[TASK PROMPT]: According to the SQL text below, what does the acronym ACID stand for?

What are prepared statements?
Prepared statements are SQL statements that are compiled before they are executed. These kinds of statements are usually offered by most relational database management systems, though the syntax for writing prepared statements may differ from system to system.
What is ACID / ACID-compliant?
ACID stands for "Atomicity, Consistency, Isolation, and Durability." It is a standard by which database operations are judged for data integrity.
A database is ACID-compliant if it fulfills:
Atomicity is the principle that either all or none of a set of operations will take place - in other words, SQL does not allow "partial executions." Suppose multiple database operations were executed to create a table, then alter one of its column properties. A database that is ACID-compliant will guarantee that, if the operations were to be interrupted, then none of the statements would execute.
Consistency is the principle that any database operation should follow any constraints defined by the database system. Suppose, for instance, a table had a column with a UNIQUE constraint. An ACID-compliant database will reject the operation if an operation were to insert a duplicate record into the table.
Isolation is the principle that any database operation taking place will take place with a valid state or copy of the database. This helps, notably, to prevent write-write conflicts, where a conflict occurs between two processes trying to change the same row of data.
Durability is the principle that a database operation that finishes successfuly will be preserved even in the event of an unforseen event (i.e. power failure, etc).
What are some common SQL operators?
Common SQL operators include:
- Arithmetic Operators (+, -, *, /, %)
- Comparison Operators (=, <>, <, <=, >, >=)
- Logical Operators (&, |, ^)
What are SQL injection Attacks?
SQL injection attacks occur when an attacker sends user input that manipulates a SQL query. Usually, this happens when a query is dependent on user input, such as in the following Python code:
import sqlite3 from sqlite3 import connect from contextlib import closing from pathlib import Path path = Path("sample.db") # delete the existing database for sake of example if path.is_file(): path.unlink() # Set up the database stmt = """ CREATE TABLE users (name TEXT NOT NULL, password TEXT NOT NULL); """ with connect("sample.db") as conn: with closing(conn.cursor()) as cursor: cursor.execute(stmt) stmt = 'INSERT INTO users VALUES ("Ryan", "password");' cursor.execute(stmt) stmt = 'INSERT INTO users VALUES ("Sandra", "password2");' cursor.execute(stmt) name = input("Type in name: ") # assume there is a sample SQLITE3 database # called "sample.db" with a table "users" # and columns "name" (TEXT) and "password" (TEXT) with connect("sample.db") as conn: conn.row_factory = sqlite3.Row with closing(conn.cursor()) as cursor: cursor.execute("SELECT * FROM users WHERE name = '" + name + "';") rows = cursor.fetchall() for row in rows: print(row['name'], row['password'])

[DATA SUPPLIED]:
Task: estimate the optB88-vdW result for MoReS4 (space group Cm, #8).
Answer: cell volume per atom 18.2 Å^3/atom

Task: estimate the PBEsol result for a neutral Mg vacancy in B2 AuMg (space group Pm-3m) (32-atom cell).
Answer: mean radial shift ⟨Δr⟩ of the defect's first neighbours (negative if inward) -0.042 angstrom and largest host-atom relaxation distance 0.042 angstrom

Task: estimate the PBE result for Ba4Zn3CdO4Se4 (space group Pm, #6) (remark: doubtful: the cell and its end members may not have kept one structure).
Answer: E_mix (ref. BaZnOSe and BaCdOSe, both Pm) 2.990 meV atom⁻¹

Task: estimate the PBE+D3(BJ) result for a sheet of HfSSe (space group P3m1) (1 layer).
Answer: CBM depth below vacuum 5.00 eV

Task: estimate the PBE result for FeCl2 (space group P4_2/mnm, #136) (remark: not the ground state; doubtful).
Answer: D(E) averaged from about 0.2 eV below to about 0.2 eV above EF 1.183 states/eV per atom

Task: estimate the rVV10 result for α-HfNBr.
Answer: calculated Eg^dir 2.176 eV

Task: estimate the r2SCAN+rVV10 result for a two-dimensional structure of GeSb2SeTe3 (space group R3m, #160) (1-layer-thick film) (remark: doubtful).
Answer: E_vac − E_VBM 5.22 eV

Task: estimate the PBE result for a two-dimensional structure of Nb4S4TeSe3 (remark: doubtful: it includes the strain energy of another functional's geometry).
Answer: mixing energy relative to isostructural NbSSe and NbSTe sheets -0.053 meV atom⁻¹

Q: What does PET-OMAD-S+D3(BJ) (machine-learned potential) give for InSbSe3 (space group R3m, #160)?
A: The arithmetic mean of the Voigt and Reuss shear moduli is 21.38 GPa, the aggregate Young's modulus Y (VRH) is 56.07 GPa, the elastic stiffness c11 is 87.34 GPa, the elastic stiffness c12 is 39.87 GPa, the elastic stiffness c13 is 34.14 GPa and the elastic stiffness c33 is 62.19 GPa.

Task: estimate the r2SCAN+rVV10 result for PtNiSi2 (space group P4mm).
Answer: D(E) averaged from about 0.2 eV below to about 0.2 eV above EF 0.244 states/eV per atom and avg. Fermi velocity vF 5.868 10⁵ m/s

Q: What does PBE give for a two-dimensional structure of WTeSe (space group Pm, #6) (1-layer-thick film) (remark: doubtful)?
A: The CBM depth below vacuum is 4.52 eV.

Task: estimate the PBEsol result for IrCo3Ru2 (space group P-3m1).
Answer: D(E) averaged from about 0.2 eV below to about 0.2 eV above EF 1.119 states/eV per atom, spin polarisation of the electronic states near the Fermi level -32.47 % and largest atomic spin magnetic moment 1.743 μ_B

Simulation summary

According to HSE06, Zr replacing Ta (Zr_{Ta}) in Al6 Ta1 V1 [P4/mmm] (1 in every 4 substituted) has a DOS within ~0.4 eV of E_F of 0.161 states/eV per atom.
At the SCAN+rVV10 level, S3 Te1 V1 W1 [P3m1] shows a DOS within ~0.4 eV of E_F of 0.220 states/eV per atom, a spin polarization near the Fermi level of -5.39 % and a max. atomic spin moment m_s of 1.191 Bohr magnetons.
According to rev-vdW-DF2, ordered La4As2.5P0.5 [I-4] has a DOS within ~0.4 eV of E_F of 0.820 states/eV per atom.
According to OFR2, Mg replacing Li (MgLi) in Ir1 Li1 O6 Pb2 [R3] (1 in every 4 substituted) has a DOS within ~0.4 eV of E_F of 0.393 states/eV per atom.
At the r²SCAN level, Ba replacing Sr (BaSr) (next to 12 Al, 3 Ca and 1 Sr) in ordered Sr0.75Ca0.25Al2 [R3m] (1 in every 12 substituted) shows a DOS within ~0.4 eV of E_F of 0.503 states/eV per atom.
According to r²SCAN, a neutral Ti vacancy (VTi) (site 2 of 2) in ordered TiCoNiGa0.5Al0.5 [P-4m2] (simulation box of 32 atoms) has a DOS within ~0.4 eV of E_F of 0.351 states/eV per atom, a spin polarization near the Fermi level of 58.46 %, a cell spin magnetic moment of 12 Bohr magnetons and a max. atomic spin moment m_s of 1.365 Bohr magnetons.
At the PBEsol level, a neutral S vacancy (VS) (site 4 of 4) in Bi5 S7 [C2/m] (simulation box of 36 atoms) shows a DOS within ~0.4 eV of E_F of 0.114 states/eV per atom.
According to PBEsol, Pb replacing Sb (PbSb) (site 2 of 2) in La8 Sb5 Te1 [I-4] (1 in every 10 substituted) has a DOS within ~0.4 eV of E_F of 0.913 states/eV per atom.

[FINISHED TASK]: Atomicity, Consistency, Isolation, and Durability.